What is the difference in these two systems?
Currently, the United States has a policy of what critics call “chain migration” and immigration advocates call “family-based immigration.”
The U.S. immigration system is based on sponsorship. A U.S. citizen or legal permanent resident (green card holder) can sponsor relatives from his or her home country to move to the United States.
Spouses and minor children qualify as immediate relatives and do not need to wait for a visa number. For those individuals, there’s no quota, and the U.S. citizen can simply file a petition.
But for brothers, sisters and adult children, the process can be long and difficult.
“It’s extremely difficult … brothers and sisters are at the very end,” said Naomi Tsu, Southern Poverty Law Center deputy legal director. It’s especially hard if the would-be entrants live in countries where there are a lot of immigrants headed to the U.S.
“If you’re talking about sponsoring your brother from the Philippines who is here undocumented for a year, you apply, wait for six to 12 months, let’s say, for the paperwork to be approved,” Tsu said. “Wait for another 20 years for the visa to become available, and he will have to go home, or go back to the Philippines, wait in the Philippines for an additional 10 years for the [immigration] bar to expire so he can enter [the U.S.]”
Stephen Lee, immigration and administrative law professor at the University of California-Irvine, told NPR there are also instances when a relative can be excluded.
“So, for example, if that person is a terrorist, they wouldn’t be able to come to the United States whether or not they were your spouse,” Lee said.
The nonpartisan Migration Policy Institute reports that in 2015, more than 1 million permanent residents were admitted to the U.S. Of that number, 44 percent were immediate relatives of U.S. citizens, and 20 percent entered through a family-sponsored preference. Only 14 percent entered on job-based visas.
Merit-based immigration would reward points based on high-paying job offers, past achievements, English-language ability and education. All that would be taken into account when green card applications are considered.
“It gives points for different characteristics, which are age, the salary you able to command, and how much money you are going to invest in the U.S. economy,” Tsu said.

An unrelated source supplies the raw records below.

Approximate values from a learned model for possibly hypothetical materials

## KGdCu2P2 in P-3m1, (10-10) surface plane
ML-r2SCAN results
surface energy σ: 1.04 J m-2

## cubic GeTe (100)/tetragonal WO3 (001) interface
ML-r2SCAN+rVV10 results
remark: this method failed a lab check
separation work: 0.52 J m-2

The higher the score, the more likely an immigrant would be admitted to the United States.
“So, for example, if you get a Nobel Prize, you automatically get 20 points, and you need 30 points to be eligible to apply,” Tsu said.

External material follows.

* orthorhombic Ba5 Pd4 S11 [Pmn2₁, No. 31]: ML-HSE06 ε_inf 6.6
* orthorhombic As1 O3 Rb1 [P2₁2₁2₁, No. 19]: ML-TASK predicted Eg 5.4 eV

This system would be similar to merit-based immigration systems used by Canada and Australia.
Pros and cons
Proponents of merit-based immigration say the current system lowers wages and discourages assimilation.
A merit-based system would help lower immigration rates and ensure that the immigrants who do come are highly skilled and less likely to need public assistance.

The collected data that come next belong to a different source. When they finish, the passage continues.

formula  symmetry  functional  conduction band spin-splitting energy [meV]
SnNiMgO4  Imma  ML-r2SCAN + SOC  0.0
SrSbO2Br  P21/m  ML-r2SCAN + SOC  0.0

Si3Ge2Se5 (Pnma) by ML-DFT-PBEsol => estimated energy gap 0.22 eV
CaHf(BO3)2 (R-3, No. 148), (01-12) surface plane by ML-DFT (r2SCAN) => IP 7.75 eV
In3Ga3SbAsS6 (P2221) by ML-HSE06 with spin-orbit coupling where it matters, over all directions => electron band mass 0.191 mₑ
Ce(001)/Ni2Si(210) stack by ML-r2SCAN+rVV10 (remark: this method failed a lab check) => reversible work per unit area to separate the interface into two free surfaces 3.36 J/m^2
Cu2HgIn2S5 (Cm, No. 8), H_i by ML-hybrid DFT (HSE06) (remark: further charges may be stable) => (+1/0) level relative to the valence band maximum 0.73 eV
HfVS3 (C2/m) by ML-DFT (r2SCAN) => directionally averaged lattice thermal conductivity κ_l at 300 K for a monoisotopic composition (Peierls–Boltzmann equation, r2SCAN) 6.8 W m-1 K-1
CaEuPO4 (Pnma) by ML-DFT (r2SCAN) => electron band mass 0.62 mₑ
Ca6Sb2AsP (P21/c), Sb on As's site by ML-hybrid DFT (HSE06) (remark: further charges may be stable) => (+1/0) level relative to the valence band maximum 0.09 eV
tetragonal Ag2BaGeS4(001)/SiC(100) (F-43m) junction by ML-r2SCAN+rVV10 (remark: this method failed a lab check) => work per unit area to separate the interface into two free surfaces 2.58 J/m^2
fluorite ThO2(110)/α-Ti3SiC2(10-12) junction by ML-r2SCAN+rVV10 (remark: this method failed a lab check) => work per unit area to separate the interface into two free surfaces 1.76 J/m^2
CaSi/ZnO(0001) interface by ML-r2SCAN with HSE06 band edges (remark: this method failed a lab check) => n-type SBH -0.77 eV
CoTa8Se8 (Pnma, No. 62), (010) surface plane by ML-DFT (r2SCAN) => work function φ 4.67 eV
vanadium(II) oxide (Cmcm, No. 63) by ML-DFT (r2SCAN) => average linear thermal expansion coefficient at 300 K 8.1 ppm/°C
Ba12Pd6Sb (Im-3, No. 204) by ML-DFT (r2SCAN) => estimated energy gap 0.00 eV
Ca3In (P63/m, No. 176) by ML-DFT-PBEsol => resistivity ρ at 300 K 62 μΩ cm
monolayer phosphorene on CoSi2(110) by ML-r2SCAN+rVV10 with HSE06 band edges (remark: this method failed a lab check) => n-type SBH 0.58 eV
La5Al2Si6As3 (Pna21, No. 33) by ML-DFT (r2SCAN) => plasma energy ħω_p 2.21 eV
Hf5Ni6 (Cmmm, No. 65) by ML-DFT (r2SCAN) => resistivity ρ at 300 K 35.9 μΩ cm
Ti5Ga3 (I4/mcm, No. 140), (213) surface plane by ML-DFT (r2SCAN) => surface energy σ 1.94 J/m^2
NaNbO3/BaxPb1−xTiO3 (x = 0.5) heterojunction, strained to BiAl0.75Sc0.25O3 (001) by an ML model of a dielectric-dependent hybrid + SOC (remark: this method failed a lab check) => valence band discontinuity ΔE_v (positive if higher in the first layer) -1.34 eV
LiCa2AlSb2Se (P2/m, No. 10) by ML-DFT (r2SCAN) => rigidity modulus 29.8 GPa
amorphous Sr31As14Se55 by ML-r2SCAN with HSE06's shift (remark: a learned potential made the glass; this method failed a lab check) => estimated E_g (Tauc) 2.18 eV
Al0.625Ga0.375As0.625Sb0.375/AlAs1−xSbx (x = 0.875) heterojunction, strained to InP (001) by ML-HSE06 + SOC (remark: this method failed a lab check) => conduction band discontinuity ΔE_c (positive if higher in the second layer) -0.08 eV
BaSr2MgTe2O10 (Pnma, No. 62) by ML-hybrid DFT (HSE06) => estimated energy gap 3.93 eV
CsNdO2 (R-3m, No. 166) by ML-r2SCAN and r2SCAN+rVV10 => high-frequency dielectric constant 3.89
Hf3Cu2Zn7 (P-3m1, No. 164) by ML-DFT (r2SCAN) => plasma energy ħω_p 3.79 eV
Sm3HfNb3Ni3B14 (Fmm2, No. 42) by ML-DFT (r2SCAN) => plasma energy ħω_p 2.82 eV
Tb4SbTe3 (I4/mmm, No. 139), (001) surface plane by ML-r2SCAN+rVV10 => surface energy σ 0.63 J/m^2
Mg2Al2RhAu (Cm, No. 8) by ML-DFT (r2SCAN) => rigidity modulus 44.7 GPa
VNi3/Si(100) interface by ML-r2SCAN with HSE06 band edges (remark: this method failed a lab check) => n-type SBH 0.55 eV
Ba0.5Sr0.5Sn0.25Ge0.75O3/PbHfO3 on SrTiO3(001) by an ML model of a dielectric-dependent hybrid + SOC (remark: this method failed a lab check) => valence band discontinuity ΔE_v (positive if higher in the first layer) -0.84 eV
Au2InAl (P21/m, No. 11) by ML-DFT (r2SCAN) => rigidity modulus 24.5 GPa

“For decades, the United States was operated and has operated a very low-skill immigration system, issuing record numbers of green cards to low-wage immigrants,” Trump said in August when announcing his support for the RAISE (Reforming American Immigration for a Strong Economy) Act.
The bill, sponsored by Senators David Perdue of Georgia and Tom Cotton of Arkansas, both Republicans, aims to cut legal immigration from 1 million to 500,000 each year, in part, by moving to a merit-based system.
“This [family-based] policy has placed substantial pressure on American workers, taxpayers and community resources,” Trump added.
But critics say the American economy also needs low-skilled workers, and a merit-based system would hurt industries that rely on them.
A merit-based system would also cost the government more because the government would have to review the applications and pay resettlement costs that are currently covered by sponsoring families.
Critics also see the merit-based system as un-American.
“Their proposal abandons the fundamental respect for family, at the heart of our faith, at the heart of who we are as Americans,” House Minority Leader Nancy Pelosi, a California Democrat, said Wednesday.